## Your goal
Starting at the top of the entries below, set down each line exactly as written, and stop after the line containing "Measurements on Ni".

[Records supplied — start]

Simulation summary

PET-OMAD-S (machine-learned potential) predicts that Ag2 Au1 Lu4 Ru1 (R-3m) has a bulk modulus K of 96 GPa.
Measurements on Ni (fcc, Fm-3m) find a saturation moment per atom of 0.61 μB (0 K). GGA-PBEsol gives face-centered cubic nickel (ferromagnetic) a magnetization M of 0.63 μ_B/atom.
GGA-PBEsol predicts that ordered InSb0.25As0.75 (P-43m) has a HV (empirical estimate) of 3.658 GPa, a longitudinal sound velocity vl (polycrystalline) of 3.885 km s⁻¹, a polycrystalline shear wave velocity of 2.070 km s⁻¹ and a Debye temperature from elastic constants of 222.6 K.
GGA-PBEsol gives K2TaCl6 (Fm-3m) an electronic DOS in a window of about ±0.2 eV centered on the Fermi energy of 0.783 states/eV per atom.
GGA-PBEsol predicts that monoclinic hafnia (P2_1/c) has an effective mass of electrons of 1.26 mₑ.
LDA gives HfNbC2 (P4/mmm) an electronic DOS in a window of about ±0.2 eV centered on the Fermi energy of 0.300 states/eV per atom and a mean magnitude of the group velocity on the Fermi surface of 7.017 10⁵ m/s.
GGA-PBEsol predicts that sphalerite (zinc sulphide) ((001)-plane biaxial strain: +2%) has a strain energy of 4.061 meV per atom and a ⟨σ∥⟩ (tension positive) of 1.753 GPa.
Experiment gives Hf1 S1 Si1 (P4/nmm) at ambient pressure a volume of 16.52 Å³/atom (diffraction). LDA gives Hf1 S1 Si1 (P4/nmm) (pressurized to 6 GPa) a mean atomic volume of 15.2 Å3/atom.
r2SCAN0 gives Ba4 Ca1 O15 Zr5 (Cmmm) a calculated minimum vertical band gap of 5.970 eV.
GGA-PBE predicts that Co2 Fe2 Mn1 (Fmmm) ((001)-plane biaxial strain: -2%) has an a-axis lattice constant of 2.736 Å, a lattice constant b of 3.922 Å, a unit cell dimension c of 20.35 Å, a ρ of 8.653 g/cm3, a mean nearest-neighbour distance of 2.391 Å and a shortest Mn nearest-neighbour distance of 2.391 Å.
rigid-ion Morse (force field) predicts that Mg4SnSiO8 (F-43m) (-0.8% biaxial strain in the (001) plane) has a mean atomic volume of 10.7 Å3/atom.
GGA-PBEsol gives FePtNi (P3m1) (+3% biaxial strain in the (0001) plane, other dimensions held) an electronic DOS in a window of about ±0.2 eV centered on the Fermi energy of 0.943 states/eV per atom, a mean magnitude of the group velocity on the Fermi surface of 3.697 10⁵ m/s, a spin polarization around the Fermi energy of -60.34 %, a maximum spin magnetic moment on a single atom of 2.897 μB, a strain energy of 34.21 meV per atom and a ⟨σ∥⟩ (tension positive) of 14.06 GPa.
GGA-PBE gives an isolated sheet of Hf1 Se2 Sn1 Te2 (ε_biax = +2.4% in plane) a work function φ of 5.68 eV.
LAK predicts that Al2 Ni1 Ru1 (P4/mmm) (remark: doubtful: it includes the strain energy of another functional's geometry) has a formation energy from the elements of -0.71 eV/atom.
r²SCAN predicts that Ti1 Y1 Zr2 (P3m1) ((0001)-plane biaxial strain: -1.5%) has an electronic DOS in a window of about ±0.4 eV centered on the Fermi energy of 1.136 states/eV per atom.
optB88-vdW predicts that Cd1 O6 Si2 Sn1 (C2/c) has an effective mass of electrons of 1.72 mₑ.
Calculated properties

At the BEEF-vdW level, Ca1 Pt3 Sr1 Zn1 in R3m, rhombohedral (-0.75% uniaxial deformation along [1-100]) shows a DOS within ~0.2 eV of EF of 0.328 states/eV per atom, a total energy per atom referenced to zero strain of 0.487 meV/atom and a uniaxial tensile stress (negative in compression) of -1.025 GPa.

{"formula": "AgF16Li3O8Re4", "sg": "Pmm2", "xc": "HSE06", "theoretical energy gap including spin-orbit interaction [eV]": 2.19}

PET-OMAD-S (machine-learned potential) run on Mg3ZrTi2Pd6 (space group Immm) finished: enthalpy of formation = -0.65 eV per atom
r2SCAN meta-GGA run on CsKSb₂STe₂Se (space group P1, no. 1) finished: enthalpy of formation = -0.72 eV per atom
BEEF-vdW run on YNiAs (space group P6̄m2, no. 187) finished: enthalpy of formation = -1.04 eV per atom
r2SCAN meta-GGA run on LaS₂ (lanthanum disulphide) (space group Immm, no. 71) finished: enthalpy of formation = -2.13 eV per atom [observed: LaS2 (phase not stated): formation enthalpy = -2.27 eV/atom (298 K)]
DFT (PBEsol) run on Ca₂RhN₂ (space group I4/mmm, no. 139) finished: enthalpy of formation = -0.66 eV per atom
r2SCAN meta-GGA run on Na₂CdGeSeS₃ (space group Cm, no. 8) finished: enthalpy of formation = -0.91 eV per atom
vdW-DF-cx run on IBr (space group P21/c) (remark: doubtful: it includes the strain energy of another functional's geometry) finished: enthalpy of formation = -0.45 eV per atom [observed: IBr (Cmc21): formation enthalpy = -10.3 kJ/mol (298 K)]
AM05 run on AlTeSe (space group P1, no. 1) (remark: doubtful: it includes the strain energy of another functional's geometry) finished: enthalpy of formation = -0.42 eV per atom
Calculated properties

With r²SCAN+rVV10+SOC, we obtain for HfPd2 (No. 139) a heat of formation of -0.8 eV atom⁻¹. Calculations on Ga4Al2As5Sb (P3m1) with DFT (r2SCAN) yield a heat of formation of -0.4 eV atom⁻¹.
Calculated properties

compound  space group  case  method  remark  result  experiment
Pd2Ni3Ir3Si8  Cm  -  DFT (PBE)  doubtful: it includes the strain energy of another functional's geometry  formation energy from the elements -0.56 eV/atom  -
WSSe  R3m  sheet, 1 layer  HSE06@PBE  doubtful  ionization potential 6.01 eV  -
YScInN₃  No. 156  neutral vacant Sc site, supercell size: 24 atoms  DFT (PBEsol)  -  calculated max. energy gap near EF 1.326 eV; calculated HOMO-LUMO energy gap ΔEHL 0.000 eV  -
1T-TiSe₂  No. 164  -  PBE+D3(BJ)  -  cell volume per atom 20.5 A^3/atom  volume = 21.80 Å³/atom (diffraction)
Ga₃Al₂As₅  No. 160  neutral vacant Al site (site 1 of 2), supercell size: 40 atoms  DFT (PBEsol)  -  calculated max. energy gap near EF 0.602 eV; calculated HOMO-LUMO energy gap ΔEHL 0.000 eV  Al0.40Ga0.60As (alloy, F-43m): band gap = 1.92 eV (film, 296 K, band-edge photoluminescence peak energy, composition by AES)
Ga₃AlN₄  No. 215  -  rev-vdW-DF2  -  calculated max. energy gap near EF 2.356 eV; calculated HOMO-LUMO energy gap ΔEHL 2.356 eV  Al0.25Ga0.75N (alloy, amorphous): optical gap = 4.1 eV (film, from transmission cutoff near 300 nm, UV-visible transmission)
TaNb₂P₃  No. 8  neutral vacant Nb site (site 4 of 4), supercell size: 36 atoms  WC  -  calculated HOMO-LUMO energy gap ΔEHL 0.000 eV  -
wurtzite InSb  No. 186  -  DFT (PBEsol)  -  lattice parameter a 4.599 Å; unit-cell edge length c 7.569 Å; theoretical density 5.668 g/cc; mean nearest-neighbor separation 2.821 Å; smallest interatomic separation 2.821 Å  InSb (P63mc): a = 4.571, c = 7.522 Å (nanostructure, X-ray diffraction); InSb (zincblende, F-43m): density = 5774 kg/m³ (300 K)
wurtzite AlN  P63mc  -  PET-OMAD-S (machine-learned potential)  -  cell volume per atom 10.5 A^3/atom  volume = 10.43 Å³/atom (diffraction)
HgZn₂S₃  No. 186  neutral Hg on the S site (next to 4 Zn), 36-site supercell, all Δμ = 0 relative to the elemental phases  DFT (PBE)  -  defect formation enthalpy ΔHf 3.95 eV  -
MgSiN₂(112̄0)  No. 160  7.7 Å thick film  PBE+D3(BJ)  -  electron affinity 3.31 eV  -
karrooite (MgTi₂O₅)  -  (001) facet, 15.2 Å thick film  DFT-LDA  -  calculated minimum direct band gap 2.452 eV  bulk MgTi2O5 (Cmcm): band gap = 3.6 eV (298 K)
TaNbSi(112̄0)  No. 156  6.7 Å thick film  DFT (PBE)  -  electron work function 3.94 eV  -
TaNbN₂(112̄0)  No. 187  7.3 Å thick film  r2SCAN meta-GGA  doubtful: it includes the strain energy of another functional's geometry  surface energy γ 3.31 J m⁻²  -
B₂SbP  No. 115  -  B3LYP  -  calculated VBM–CBM gap 1.93 eV  -
Fe  No. 225  -  SevenNet-l3i5 (machine-learned potential)  -  cell volume per atom 10.7 A^3/atom  volume = 11.58 Å³/atom (diffraction)
Al2O3  R-3  (11-20) surface, 7.2 Å film  r2SCAN+D4  doubtful: it includes the strain energy of another functional's geometry  surface energy γ 2.14 J m⁻²  Al2O3 (phase not stated): mean surface energy = 0.905 J/m² (face)
CsRbSnClI₅  No. 44  -  MACE-MPA-0 (machine-learned potential)  -  cell volume per atom 45.6 A^3/atom  -
perovskite KMgF₃  No. 221  neutral vacant Mg site, supercell size: 40 atoms  DFT (PBE)  -  calculated max. energy gap near EF 7.383 eV; calculated HOMO-LUMO energy gap ΔEHL 0.000 eV  -
TeSe(100)  No. 5  11.0 Å thick film  DFT (PBEsol)  -  electron affinity 4.81 eV  -
zinc-blende GaN(110)  No. 216  6.4 Å thick film  r2SCAN meta-GGA  -  ionization potential 6.01 eV  GaN (P63mc): ionisation energy = 7.5 eV (p-type; sum of electron affinity and band gap)
Au₂O₃(010)  No. 43  12.8 Å thick film  HSE06@PBE  -  electron affinity 6.21 eV  -
NbMo₂WSe₈  No. 25  -  RPBE  doubtful: it includes the strain energy of another functional's geometry  mixing enthalpy with respect to Pmm2 NbMo₃Se₈ and Pmm2 NbW₃Se₈ -0.402 meV per atom  -
Ni2CuSn  Amm2  Ge substituting for Sn (site 1 of 2), 1 in 8  r2SCAN meta-GGA  -  near-Fermi-level density of states (DOS, window half-width ≈ 0.4 eV) 0.581 states/eV per atom  -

{"formula": "MgHg4STe4", "sg": "I-4m2", "case": "-0.75% isotropic strain within the (001) plane", "xc": "MACE-MPA-0 (machine-learned potential)", "remark": "without LO-TO splitting", "ω_max(Γ) [1/cm]": 243}
{"formula": "ScLaSi2", "sg": "Amm2", "xc": "HSE06", "remark": "without LO-TO splitting", "ω_max(Γ) [1/cm]": 356}
{"formula": "Sn3SSeTe", "sg": "Cm", "xc": "PBEsol", "maximum zone-centre vibrational frequency of the computational cell [1/cm]": 190.4}
{"formula": "Co5As", "sg": "Cmmm", "xc": "HSE06", "remark": "doubtful: the cell isn't fully relaxed", "formation energy [eV/atom]": -0.1}
{"formula": "BiSbIn2O6", "sg": "R3", "xc": "BEEF-vdW", "orientationally averaged effective hole mass (harmonic average) [m₀]": 2.611, "G_H [GPa]": 24.67, "Hill Young's modulus E_H [GPa]": 63.15, "maximum zone-centre vibrational frequency of the computational cell [1/cm]": 594.0, "formation energy referenced to the R3c phases of BiInO3 and SbInO3 [meV per atom]": 13.23, "VRH Poisson's ratio": 0.280}
{"formula": "Ca3Hf2PbO9", "sg": "P-3m1", "xc": "SevenNet-l3i5 (machine-learned potential)", "formation energy [eV/atom]": -2.7}
{"formula": "CaPbF6", "sg": "Fm-3m", "case": "at 8 GPa", "xc": "GW (G0W0 from r²SCAN)", "theoretical bandgap energy [eV]": 8.2}
{"formula": "GaAl4As4Bi", "sg": "I-4m2", "xc": "PBEsol", "formation energy [eV/atom]": -0.3}
{"formula": "chalcopyrite AuInTe2", "xc": "r²SCAN", "lowest zone-center optical phonon frequency (negative if imaginary) [1/cm]": 15.76}
{"formula": "SrCu4Sb2", "sg": "R-3m", "xc": "rev-vdW-DF2", "formation energy [eV/atom]": -0.3}
{"formula": "CsLi2Bi", "sg": "Pmmn", "xc": "r²SCAN", "formation energy [eV/atom]": -0.6}
{"formula": "L12 NbRu3", "sg": "Pm-3m", "case": "-2.4% isotropic strain within the (111) plane", "xc": "optB88-vdW", "lowest zone-center optical phonon frequency (negative if imaginary) [1/cm]": 129.8}
{"formula": "Hg7Cu", "sg": "Fmmm", "xc": "r²SCAN+D3(BJ)-ATM", "density of states N(E) averaged over approximately E_F ± 0.2 eV [states/eV per atom]": 0.335}
{"formula": "Rb2NaLiTe2", "sg": "P-4m2", "xc": "G0W0+BSE", "589 nm refractive index with excitonic contributions included": 2.205}
{"formula": "PdPt2Cu", "sg": "P4/mmm", "xc": "PBEsol", "maximum zone-centre vibrational frequency of the computational cell [1/cm]": 248.6}
{"formula": "Al2S2Se", "sg": "I41md", "xc": "r²SCAN+D4", "mean clamped-ion dielectric constant": 4.389, "long-wavelength index of refraction (isotropic average)": 2.095, "birefringence Δn (n_e − n_o)": -0.042}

compound & case & theory & remark & ¹⁷O C_Q [MHz] \\
\hline
glassy InGaZnO$_4$ & O atom (bonded to 1 Ga and 3 Zn at 1.84 to 2.14 Å), defect-free, quenched sample 3 & r2SCAN with semicore states & such values missed their lab check; a learned potential made the glass & -3.90 \\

Calculated properties

NiBaAs (P6_3/mmc)
functional: GGA-PBE
formation energy: -0.73 eV/atom

Bi(IO3)2Br (C2)
functional: vdW-DF3-opt2
formation energy: -0.63 eV/atom

Li2SnTeO6 (Pnn2)
functional: r²SCAN+rVV10
formation energy: -1.81 eV/atom

SrZnSi (P63/mmc)
functional: r2SCAN meta-GGA
formation energy: -0.52 eV/atom

Tc2TaCuS4 (P-1)
functional: r2SCAN meta-GGA
formation energy: -0.80 eV/atom

Os2Ce2I (P-6m2)
functional: r2SCAN meta-GGA
formation energy: -0.64 eV/atom

ReThSi (P4/nmm)
functional: GGA-PBE
formation energy: -0.47 eV/atom

CuYBaPo3 (Cmcm)
functional: r²SCAN+rVV10
formation energy: -1.19 eV/atom

Rh7Si6Te8 (P21/c)
functional: r²SCAN+rVV10
formation energy: -0.54 eV/atom

YbSi2 (I4_1/amd)
functional: r²SCAN+rVV10
formation energy: -0.59 eV/atom

CuPbI3 (C2/m)
functional: r²SCAN+rVV10
formation energy: -0.47 eV/atom

InZn2LiO4 (I-4)
functional: r²SCAN+rVV10
formation energy: -1.77 eV/atom

ZnO2H2 (P2_1/c)
functional: r²SCAN+rVV10
formation energy: -1.25 eV/atom
experimental value: ZnO2H2 (P212121): formation enthalpy -641.9 kJ/mol (single crystal, 298 K)

RhTaO4 (I41md)
functional: r2SCAN meta-GGA
formation energy: -2.18 eV/atom

GaAlS3 (Pnma)
functional: r²SCAN+D4
formation energy: -1.01 eV/atom

cubic YOF (F-43m)
functional: r²SCAN+D4
formation energy: -4.21 eV/atom
experimental value: YOF (R-3m): formation enthalpy -1235 kJ/mol (powder, 298 K, oxide melt drop solution calorimetry)

ordered Rb0.5Li0.5BiO3 (R3)
functional: r2SCAN meta-GGA
formation energy: -1.28 eV/atom

SrAl2GeO6 (P-1)
functional: GGA-PBEsol
formation energy: -2.71 eV/atom

AuRhHf2 (P4/nmm)
functional: r2SCAN meta-GGA
formation energy: -0.66 eV/atom

Ti3Ge2N4 (P6_3/mmc)
functional: r2SCAN meta-GGA
formation energy: -0.99 eV/atom

Li2SrO2 (Pnma)
functional: r2SCAN meta-GGA
formation energy: -2.29 eV/atom

Sr2SbI (R-3m)
functional: r²SCAN+rVV10
formation energy: -1.57 eV/atom

BiRh3La2 (R-3m)
functional: r²SCAN+rVV10
formation energy: -0.68 eV/atom

ordered Hg0.4Cd0.6 (P-3m1)
functional: r²SCAN+rVV10
formation energy: 0.03 eV/atom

DFT results

compound	space group	functional	result
calcium dioxide	Pa-3	r2SCAN+rVV10	net magnetic moment μ 0.0 μB per atom
ordered Hg0.5Zn0.5SnP2	I-42m	DFT-HSE06	theoretical smallest direct band-gap energy Eg,dir 0.77 eV; theoretical SOC-corrected band gap 0.74 eV; crystal density 5.44 g/cm^3; E_hull (compound itself excluded from the hull) 15 meV atom⁻¹
Sr5V3O13	P-6	r2SCAN+U	theoretical Eg 2.5 eV
Rb2CdO2	Pbcn	r2SCAN+rVV10	E_f -1.3 eV per atom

DFT results

Within hybrid DFT (HSE06), Rb2MgCdF6 (Fm-3m) (remark: doubtful: two programs disagree under PBEsol) is found to have a hole mass (harmonic mean over directions) of 7.236 m_e. Cd4Se3Te (Cm) ((100)-plane biaxial strain: +1.2%) was studied in vdW-DF-cx, where its volume equals 30 Å³/atom. Within DFT (r2SCAN), InB3PBi3 (Pmm2) (remark: doubtful: the result may have an error that comes from the set-up or the analysis) is found to have a mean distance from the B site to its first shell of neighbours of 2.148 Å. Within DFT-PBEsol, Cr2Co3Sn2 (R3m) (+2% (0001) biaxial strain, out-of-plane dimension fixed) is found to have a density of states within about 0.2 eV of the Fermi level of 1.115 states/eV per atom, a spin polarisation near the Fermi level of 86.63 %, a largest spin moment on one atom of 2.572 μB, an energy relative to the unstrained cell of 13.09 meV/atom and a mean in-plane stress, positive in tension of 7.189 GPa.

[LDA] anti-CdI2-type dititanium oxide, +2% uniaxial strain along [1-100]: electronic density of states near the Fermi level (within about 0.2 eV) = 0.360 states/eV per atom, mean Fermi velocity ⟨vF⟩ = 3.722 10⁵ m/s, E_strain = 3.891 meV per atom, uniaxial stress (tension positive) = 5.419 GPa
[MN15-L] hexagonal yttrium disilicide, +1.2% shear strain between [0001] and [1-100]: electronic density of states near the Fermi level (within about 0.2 eV) = 0.575 states/eV per atom, mean Fermi velocity ⟨vF⟩ = 7.066 10⁵ m/s
[HSE06] MgCu2Sn [Fm-3m]: electronic density of states near the Fermi level (within about 0.2 eV) = 0.211 states/eV per atom, mean Fermi velocity ⟨vF⟩ = 9.915 10⁵ m/s
[SCAN] lutetium nickel borocarbide (LuNi2B2C) [I4/mmm], +1.5% uniaxial strain along [001], other dimensions held: electronic density of states near the Fermi level (within about 0.2 eV) = 0.491 states/eV per atom, E_strain = 2.935 meV per atom, uniaxial stress (tension positive) = 5.757 GPa
[LDA (VWN)] LaNiSi2 [R-3m]: electronic density of states near the Fermi level (within about 0.2 eV) = 0.412 states/eV per atom, mean Fermi velocity ⟨vF⟩ = 5.261 10⁵ m/s
[PBEsol] AlSH [P-6m2]: electronic density of states near the Fermi level (within about 0.2 eV) = 0.165 states/eV per atom, mean Fermi velocity ⟨vF⟩ = 7.670 10⁵ m/s
[r2SCAN+D3(BJ)] tantalum disulfide (TaS2) [R-3m], -1.6% biaxial strain in the (0001) plane: electronic density of states near the Fermi level (within about 0.2 eV) = 0.455 states/eV per atom, mean Fermi velocity ⟨vF⟩ = 5.662 10⁵ m/s, E_strain = 6.701 meV per atom, average in-plane stress (tensile positive) = -3.551 GPa
[r2SCAN+rVV10] TiMo2CN2 [P3m1] (remark: doubtful: the cells may be in different spin or electronic states, so their differences needn't come from the stated change): electronic density of states near the Fermi level (within about 0.2 eV) = 0.238 states/eV per atom
[r2SCAN+D3(BJ)] Y2ZrN3 [P-3m1], at 16 GPa: electronic density of states near the Fermi level (within about 0.2 eV) = 0.170 states/eV per atom
[r2SCAN] YRh2NiB [P4/mmm], -1% uniaxial strain along [100]: electronic density of states near the Fermi level (within about 0.2 eV) = 0.063 states/eV per atom, E_strain = 1.292 meV per atom, uniaxial stress (tension positive) = -2.982 GPa
[MS-PBEl] Ca2Cu2AsSb [P-6m2], -2.4% biaxial strain in the (10-10) plane: electronic density of states near the Fermi level (within about 0.2 eV) = 0.170 states/eV per atom, E_strain = 11.10 meV per atom, average in-plane stress (tensile positive) = -3.256 GPa
[PBEsol+SOC] LuRhAu2 [P4/mmm], on the lattice of ScRhAu2: electronic density of states near the Fermi level (within about 0.2 eV) = 0.146 states/eV per atom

First-principles data

crystal	symmetry	case	method	remark	result
triclinic TiCuAl2	P1, #1	neutral Cu vacancy, 36-atom cell, μ_i = μ_i(pure element)	OFR2	doubtful: it includes the strain energy of another functional's geometry	formation enthalpy 1.2 eV
DyCd	Pm-3m	(110) surface, 5.3 Å film	PBEsol	-	average nearest-neighbour interatomic distance 3.117 Å; distance between the top and bottom atomic planes of the slab 2.594 Å; shortest interatomic distance 3.117 Å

{"compound": "RhSr2BaO5(100) surface", "space_group": "Immm", "system": "film thickness 7.6 Å", "method": "HSE06", "electron affinity [eV]": 2.58}
{"compound": "PtGe2 (platinum digermanide)", "space_group": "Pnnm", "system": "(110) slab, film thickness 12.7 Å", "method": "r2SCAN", "average nearest-neighbor distance [Å]": 2.502, "separation of the film's two opposite outermost atomic planes [Å]": 11.03, "smallest interatomic separation [Å]": 2.455}
{"compound": "Ag2Bi2O2SSe", "space_group": "P4mm", "system": "P substituting for Se, 1 in 4", "method": "r2SCAN+D3(BJ)", "computed maximum bandgap in the neighbourhood of the Fermi energy [eV]": 0.407, "computed HOMO-LUMO gap [eV]": 0.000}
{"compound": "CuPd6Fe2", "space_group": "Fmmm", "method": "PET-OMat-S (machine-learned potential)", "mean atomic volume [A^3/atom]": 14.4}
{"compound": "CoPt3", "space_group": "I4/mmm", "method": "MACE-MPA-0 (machine-learned potential)", "formation enthalpy [eV/atom]": -0.05}
{"compound": "scheelite-type scandium vanadate(001) surface", "system": "film thickness 7.9 Å", "method": "r2SCAN+D3(BJ)", "VBM depth below vacuum [eV]": 8.14}
{"compound": "KNa2Au3P2", "space_group": "R-3m", "method": "vdW-DF-cx", "orientationally averaged effective hole mass (harmonic average) [m0]": 0.208}
{"compound": "K4MnCl6", "space_group": "Im-3m", "method": "mTASK", "maximum local spin moment [μ_B]": 4.677}
{"compound": "Rh2BaP2", "space_group": "I4/mmm", "system": "neutral barium vacancy, pure-element reservoirs, 25-atom supercell", "method": "vdW-DF3-opt1", "remark": "doubtful: it includes the strain energy of another functional's geometry", "formation energy [eV]": 2.71}
{"compound": "InFe2Nb(110) surface", "space_group": "Fm-3m", "system": "film thickness 4.3 Å", "method": "r2SCAN", "WF [eV]": 4.42}
{"compound": "Al12Mo", "space_group": "Im-3", "method": "HSE06", "remark": "doubtful", "electronic density of states near the Fermi level (within about 0.4 eV) [states/eV per atom]": 0.250}
{"compound": "B2 PdCu", "space_group": "Pm-3m", "system": "Mg substituting for Pd, 25% Mg", "method": "optB88-vdW", "electronic density of states near the Fermi level (within about 0.4 eV) [states/eV per atom]": 0.327}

[Records supplied — finish]

## The answer
Simulation summary

PET-OMAD-S (machine-learned potential) predicts that Ag2 Au1 Lu4 Ru1 (R-3m) has a bulk modulus K of 96 GPa.
Measurements on Ni (fcc, Fm-3m) find a saturation moment per atom of 0.61 μB (0 K). GGA-PBEsol gives face-centered cubic nickel (ferromagnetic) a magnetization M of 0.63 μ_B/atom.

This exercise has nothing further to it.